In Voltaire’s novel Candide, the declarations of Professor Pangloss, that “all is for the best,” were contradicted in experience, as the young Candide witnessed the horrors of the real world—including the Great Lisbon Earthquake of 1755. The growing consciousness of the terrible injustices of society in pre-revolutionary Europe, reflected in the thinking of Enlightenment philosophers like Voltaire, was part of an intellectual upheaval that would erupt in the French Revolution three decades later.

It does not require an earthquake to refute Obama’s Panglossian proclamations—directed specifically to youth in the United States—as they are so manifestly opposed to the basic facts of social and economic life throughout the world. Obama stands at the head of a ruling class that has orchestrated, in the six years since the 2008 financial collapse, a redistribution of wealth unprecedented in its scope and brazenness. A handful of billionaires now control more wealth than the majority of the world’s people. The transfer of trillions of dollars to the banks and the inflation of a gigantic bubble in equity markets has been accompanied by an unrelenting attack on jobs, wages and social programs.

What are the economic conditions that confront young people in the United States? This is a generation that for the first time in American history faces worse conditions than the generation that preceded it. Daily reality consists of mass unemployment, poverty wages, permanent indebtedness and economic insecurity, not to mention unending war and the assault on the most basic democratic rights.
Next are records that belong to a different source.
First-principles data

r2SCAN meta-GGA run on hexagonal La2O3 (P-3m1), Al on La's site, in its lowest form at each charge (remark: not checked against measurements) finished: (0/-) defect level above the top of the valence band = 4.04 eV, pressure coefficient of the (0/-1) transition level relative to the valence band maximum = 10 meV/GPa, rate of change with pressure of EC − ET for the (0/-1) level = -8 meV/GPa
ωB97M-V//ωB97X-D3(BJ) run on gaseous AlH2(NEt2), name: (diethylamido)dihydridoaluminium finished: contribution of nitrogen 2p atomic orbitals to the molecular orbital that loses an electron on vertical ionization = 69 %, contribution of carbon 2p atomic orbitals to the molecular orbital that loses an electron on vertical ionization = 10 %, contribution of hydrogen 1s atomic orbitals to the molecular orbital that loses an electron on vertical ionization = 10 %, contribution of aluminum 3p atomic orbitals to the molecular orbital that loses an electron on vertical ionization = 8 %, root-mean-square radius of the orbital emptied on vertical ionisation = 1.6 Å
optB88-vdW//PBE0-D3(BJ) run on gas-phase reaction CH2C(OH)CHCO → CH2C(CH)OH + CO (remark: not checked against measurements; a species has a lower, rearranged form) finished: 298 K enthalpy of reaction = 304.9 kJ mol⁻¹
B3LYP-D4/C-PCM with no outer waters run on [MoO2(H3SiO4)2(H2O)2](aq), distorted octahedral, singlet, ligand bound by 2 O, protonated at O ×6; ligand, in any protonation state: silicate finished: bond distance d(O–H) for the H with the most positive atomic charge = 0.970 Å, zero-point vibrational energy = 398.6 kJ mol⁻¹, CN_Mo = 6
r2SCAN meta-GGA run on hexagonal zirconium boride (#191), structure type AlB2, shear plane (11-22), shear direction [-1-123], other σij = 0 finished: strain normal to the shear plane at 1.4% shear strain = 0.1 %, strain normal to the shear plane at 3.5% shear strain = 0.2 %, strain normal to the shear plane at 7% shear strain = 0.5 %, strain normal to the shear plane at 10.5% shear strain = 0.9 %, strain normal to the shear plane at 14% shear strain = 1.5 %, strain normal to the shear plane at 17.5% shear strain = 2.2 %
ωB97X-D3(BJ) run on gaseous PbCl⁻, triplet, anion of: lead monochloride finished: d(Pb–Cl) = 2.614 Å
HSE06 on r2SCAN geometries run on cubic germanium (#227), Ga on Ge's site at the Lomer edge dislocation, Burgers vector 1/2⟨110⟩, line along ⟨110⟩, glide plane (001), core structure: 5/7 ring, one defect per 16.1 Å of line (remark: not checked against measurements; an electronic state is unsure; the crystal between the cell's cores is strongly sheared) finished: lowest-formation-energy charge state in the dislocation core, EF − EV = 12% of Eg = -1 e, equilibrium charge state q in the bulk for EF = E_VBM + 12% of Eg = -1 e
DFT (PBEsol) run on rutile TiO2 with 1 Ti replaced by In and 1 O by F in a supercell of 8 formula units, minimum-energy configuration among those examined, no residual stress, sp. gr. Cm, rutile parent-cell axes (a ≤ b) (remark: not checked against measurements; undoped rutile TiO2 comes out much too soft; includes local shifts around the defects) finished: mean polar displacement Δ_Ti along a = 0.019 Å, average polar displacement of Ti along b = 0.019 Å, avg. Ti polar shift ∥ c = 0.013 Å
LDA + Kubo-Greenwood on PBEsol geometries run on Ni2Al3 (P-3m1), antisite disorder, long-range order parameter 0.75, where 1 is ordered and 0 random, atoms at rest, averaged over directions (remark: not checked against measurements) finished: electrical resistivity in the T → 0 limit = 64.5 μΩ-cm
PBEsol ΔSCF on HSE06 geometries run on amorphous Al2O3 film on amorphous InGaZn4O7, Zn atom (bonded to 3 O at 1.86 to 1.95 Å; 3.1 Å from the defect's centre; 1.6 Å into the amorphous InGaZn4O7 from the interface) at an O vacancy with 2 N in place of 2 O beside it (charge +3; spin moment 1 μB; 1.3 Å into the amorphous Al2O3 from the interface) in a stack (remark: atoms' shifts narrowly missed their lab check; one small model of the interface; includes a wider rearrangement of the stack; atoms move off their sites) finished: ΔEB^initial(Zn 2p) vs. the same atom without the defect = 1.15 eV, final-state contribution to the Zn 2p core-level shift relative to the same atom without the defect = -0.25 eV
B2GP-PLYP-D3(BJ)//ωB97X-D3(BJ) run on gaseous (SiMe2OMe)2O, name: 1,3-dimethoxytetramethyldisiloxane (remark: not checked against measurements; the ion is at best metastable) finished: adiabatic EA (anion relaxes to weakly associated fragments) = -0.34 eV, vertical detachment energy of the anion (weakly bound fragments) = 4.26 eV
rev-vdW-DF2 on r2SCAN+rVV10 geometries run on porous organosilicate glass (SiCOH) with a CH3:Si ratio of 2:3 (Si27C18O45H54 model), reaction Si-CH3 + HCl → Si-Cl + CH4 of one molecule with one Si-CH3 bond, at one 1.84 Å bond picked for a low transition state, with the attacked Si bonded to O at 1.62, O at 1.62, O at 1.63 and C at 1.84 Å, and the leaving C to 3 H and 1 Si at angles of 111°, 111° and 112° to the bond (remark: the same calculation in r2SCAN+rVV10 missed its lab check on reaction energies; the glass is a bond-switching model) finished: final-state energy relative to the free reactant molecule and pristine glass (by-product in the gas phase, negative if exoergic) = -0.97 eV
r2SCAN+rVV10 run on tricarbonyl(1,3-cyclohexadiene)ruthenium adsorbed on TiN(111), with a full layer of O in the places of the next N, non-dissociative adsorption, θ = 1.08 nm⁻² (remark: not checked against measurements; an idealized termination) finished: adsorbate binding energy Eb (more negative = stronger binding) = -0.63 eV
LAK on r2SCAN geometries run on amorphous mixed oxide of indium, gallium and zinc in the atomic proportions 4:2:3, O atom (bonded to 2 In and 2 Zn; 3.24 Å from the defect) at an O vacancy holding one H (charge +1; as H on metal; the missing O was bonded to 3 In and 1 Zn; nearest metals In at 2.1 Å, In at 2.3 Å, Zn at 2.4 Å, In at 2.7 Å and Zn at 3.1 Å) (remark: such values missed their lab check; a learned potential made the glass) finished: nuclear quadrupole coupling constant C_Q of ¹⁷O = 2.23 MHz
HSE06 hybrid DFT run on α-quartz silicon(IV) oxide, Hf at the Si position next to a vacancy on the O sublattice, charge +1, spin 1/2, about C1 symmetry, nucleus: O with 2 Si at 1.59 to 1.64 Å, 1.59 Å from the atom with the most spin (remark: this charge is never the stable one) finished: ¹⁷O HFC principal value Aii (lowest in magnitude) = -42.6 MHz, ¹⁷O HFC principal value Aii (second largest in magnitude) = -43.1 MHz, principal component of A(¹⁷O) with the largest absolute value = -72.2 MHz, core correction A1c to the ¹⁷O Fermi-contact hyperfine coupling = 6.96 MHz
HSE06 ΔSCF on r2SCAN geometries run on diamond cubic Si (Fd-3m), Ge on Si's site next to Zn on Si's site, charge -2, atom: Ge with 3 Si at 2.38 Å and 1 Zn at 2.39 Å, part of the defect (remark: such values missed their lab check; one k-point can split like atoms by about 0.3 eV) finished: Ge 2p BE shift referenced to the germanium-on-silicon defect with charge 0 = -1.26 eV
ωB97M-V/SMD//B3LYP-D4 run on the aqueous cleavage of the Si-C bond of SiF3-CH3 (a cluster model of a low-k organosilicate) by water, 1 further explicit water, in pure water, associative path (remark: this method missed its lab check; a lower path may exist) finished: ΔG‡ at 25 °C (maximum rise in G from the reactants or any prior minimum) = 180.9 kJ mol⁻¹, log10 k (Eyring, per bond, k in s⁻¹, 25 °C, pure water) = -18.9
r2SCAN meta-GGA run on Ni at the Cu(111)/3C-SiC(111) coincidence interface with Si-terminated SiC, Cu replaced by a solute atom 1.0 Å from the interface, coverage one solute per 0.72 nm², 13 and 9 surface cells matched, relative rotation 13.9°, SiC strained -1.4% and -1.4% (remark: not checked against measurements; an idealized interface, with no sites tried inside the SiC) finished: solute segregation energy, referenced to a substitutional site in bulk Cu (negative values favour segregation) = -0.17 eV
LC-ωPBE-D3(BJ)/SMD//B3LYP-D4 run on water-induced Si–H scission in the Si model cluster SiH(SiH3)2-H under aqueous conditions, extra explicit H2O: 4, medium: pure water, mechanism: direct with no adduct, not the lowest path found (remark: this method missed its lab check) finished: ΔG‡ at 25 °C (maximum rise in G from the reactants or any prior minimum) = 127.2 kJ mol⁻¹
B2GP-PLYP-D3(BJ)//ωB97X-D3(BJ) run on the gas-phase dissociation SiH3(OH) → SiH3 + OH (remark: not checked against measurements) finished: bond dissociation energy at 0 K = 5.20 eV
RPBE//rev-vdW-DF2 run on reaction Ru(Me-amd)2(CO)2* + H* → Ru(Me-amd)(CO)2* + HMe-amd* on Ru(0001), HMe-amd: N,N'-dimethylacetamidine, Me-amd: N,N'-dimethylacetamidinate (remark: this method puts whole depositions too far uphill) finished: surface reaction energy ΔE, each adsorbate in its own cell = -0.96 eV
LC-ωPBE-D3(BJ)/SMD//B3LYP-D4 run on the aqueous oxidation of the Si-Si bond of Si(OSiH3)3-SiH3 (a cluster model of silicon under its native oxide) by HO2⁻, 3 further explicit waters, etchant at 1 mol/L, multistep oxidation (remark: this method missed its lab check; no saddle was found, so a constrained structure stands in for it) finished: Gibbs energy of activation Δ‡G for TS1 measured from the isolated reactants (formation of the Si-O bond, 25 °C) = 39.5 kJ mol⁻¹
ωB97X-D3(BJ) run on the gas-phase oxidative addition Ru(dmbd)(CO)2 + Si2H6 → Ru(SiH3)2(dmbd)(CO)2, dmbd: 2,3-dimethylbutadiene (remark: the bond is only partly broken in the product) finished: Si–Si distance of the broken bond in the product = 2.80 Å, product Mayer bond order (MBO) for the broken Si–Si bond = 0.29, Ru-Si distance (shorter new bond in the product) = 2.42 Å, Ru-Si Mayer bond order (shorter new bond in the product) = 0.70, Ru-Si distance (longer new bond in the product) = 2.43 Å, Ru-Si Mayer bond order (longer new bond in the product) = 0.68
B2GP-PLYP-D3(BJ)//ωB97X-D3(BJ) run on gaseous Ir(Me-amd)(CO)2, name: dicarbonyl(N,N'-dimethylacetamidinato)iridium (remark: not checked against measurements) finished: vertical IP = 7.75 eV, IE_ad = 7.51 eV, adiabatic electron affinity Eea = 0.14 eV, anion VDE = 0.90 eV
transition-state theory on ωB97M(2)//PBE0-D3(BJ) with Lindemann falloff run on gas-phase reaction Si(CH3)3(OC(CF3)(CHC(CF3)(O))) → Si(CH2)(CH3)(OC(CF3)(CHC(CF3)(O))) + CH4 (remark: the same calculation in ωB97M-V missed its lab check on main-group rates) finished: log10 of the rate constant in s⁻¹ at 300 °C in 100 Pa of N2 = -20.0
r2SCAN-D4//PBE0-D3(BJ) run on gas-phase reaction V(OtBu)4 + NH3 → V(NH2)(OtBu)3 + tBuOH (remark: not checked against measurements) finished: molar enthalpy of reaction, Δ_rH_m, at 298 K = 65.4 kJ mol⁻¹
r2SCAN+rVV10 run on clean (110) facet of W, butylphosphonic acid adsorbed, simulation cell cross-section 1.13 nm² finished: E_ads of the molecule (negative = bound) = -2.02 eV
ωB97M-V//PBE0-D3(BJ) run on the gas-phase reaction W(NtBu)2(NMe2)2 + HF → W(NtBu)2F(NMe2) + HNMe2 (remark: not checked against measurements; the reactants first form a complex; the barrier from the reactants' complex may be much higher) finished: single-step enthalpy of the transition state relative to separated reactants at 298 K = -25.5 kJ mol⁻¹, one-step free-energy barrier at T = 298 K and p = 1 bar, measured from the isolated reactants = 23 kJ mol⁻¹, one-step free-energy barrier at T = 500 K and p = 1 bar, measured from the isolated reactants = 56 kJ mol⁻¹, one-step free-energy barrier at T = 700 K and p = 1 bar, measured from the isolated reactants = 88 kJ mol⁻¹
RPBE//rev-vdW-DF2 run on surface reaction cyclo[CCCCHCHCH](a) → CCHCHCHCC(a) on the Ir(111) facet finished: intrinsic activation energy of the surface step, from the adsorbed reactant = 0.97 eV
B3LYP-D4/C-PCM with no outer waters run on [Cu(C6H12NO4)(H2O)](aq), roughly tetrahedral, singlet, ligand bound by 1 alcohol OH, 1 amine N and 1 carboxyl O, protonated at alcohol O and coordinated alcohol O; ligand, in any protonation state: bicinate finished: bond distance d(O–H) for the H with the most positive atomic charge = 0.970 Å, zero-point vibrational energy = 569.9 kJ mol⁻¹, CN_Cu = 4
transition-state theory on optB88-vdW//r2SCAN+rVV10 run on amorphous Al2O3 with 7.2×10¹⁴ OH/cm², reaction [C5H7O2]* + Mo(PhEt)2 → [C5H7O2]Mo(PhEt)* + PhEt (Mo(PhEt)2 = bis(ethylbenzene)molybdenum) at a full inhibitor layer of acetylacetone (enol) (bound by Hacac + OH* → C5H7O2* + H2O; 3.6 per nm²), at a gas pressure of 10 Pa, in a 1.11 nm² simulation cell (remark: not checked against measurements; crowded by its periodic images; from a constrained structure, not a true saddle; one patch of a glass that a learned potential made; the slab has a lower form; the top may be a constrained point on the way into the layer; the true top may be higher; with estimated vibrations) finished: Ea(from adsorbed state, 250 °C) in the Arrhenius rate law = 2.36 eV, log k (base 10, k in s⁻¹) for the surface reaction from the adsorbed state at 250 °C = -10.5
r2SCAN-D4//ωB97X-D3(BJ) run on gas-phase electron-impact dissociative ionization MoH2F2 + e⁻ → F⁺ + MoH2F + 2e⁻ (remark: not checked against measurements; a ground state's spin is unsure) finished: thermochemical threshold at 0 K = 22.97 eV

Nearly six million young people are neither in school or working, and the unemployment rate for those between the ages 16-19 is more than 20 percent. One in five children do not get enough to eat, and the overall rate of food insecurity has grown from 11 percent in 2007 to 16 percent in 2013. As for literacy, fourteen percent of American adults, or 32 million, are illiterate, and 21 percent cannot read at a fifth-grade level—a reflection of the unending attack on the public education system under both Republicans and Democrats.

The dire prospects facing American youth were expressed in a survey of workers who lost their jobs in the past five years, reported this week on the WSWS. The survey, which found that more than 20 percent of workers who lost their jobs are still unemployed, also documented the terrible regression of American society. More than 70 percent of workers surveyed said that the Great Recession has created “a permanent change in what are normal economic conditions in the country.”

Only 16 percent of currently-employed survey participants agreed with the assessment that “job, career, and employment opportunities will be better for the next generation than for my generation.”

The conditions of young people are a reflection of the decline and decay of American capitalism as a whole. Contrary to Obama, everything is going backwards.

For the multibillionaire investors and CEOs, it certainly is the best time to be alive. There are no checks or restraints on what they can get away with: they lie, cheat, steal, lay off millions of people and crash the economy with impunity. The government they control carries out mass murder and torture around the world. Their police forces kill and brutalize people at will. But the victim of this “best of all possible worlds” is the working class.

The self-deluded character of Obama’s remarks express the essential nature of a ruling elite that is entirely out of touch not only with the experiences of the population, but with reality itself. The ruling class cannot acknowledge the conditions confronting millions of people and the crisis that plagues the system it sits atop, because it has absolutely nothing to propose besides the further growth of inequality and war. Yet these conditions are leading inexorably to new revolutionary struggles.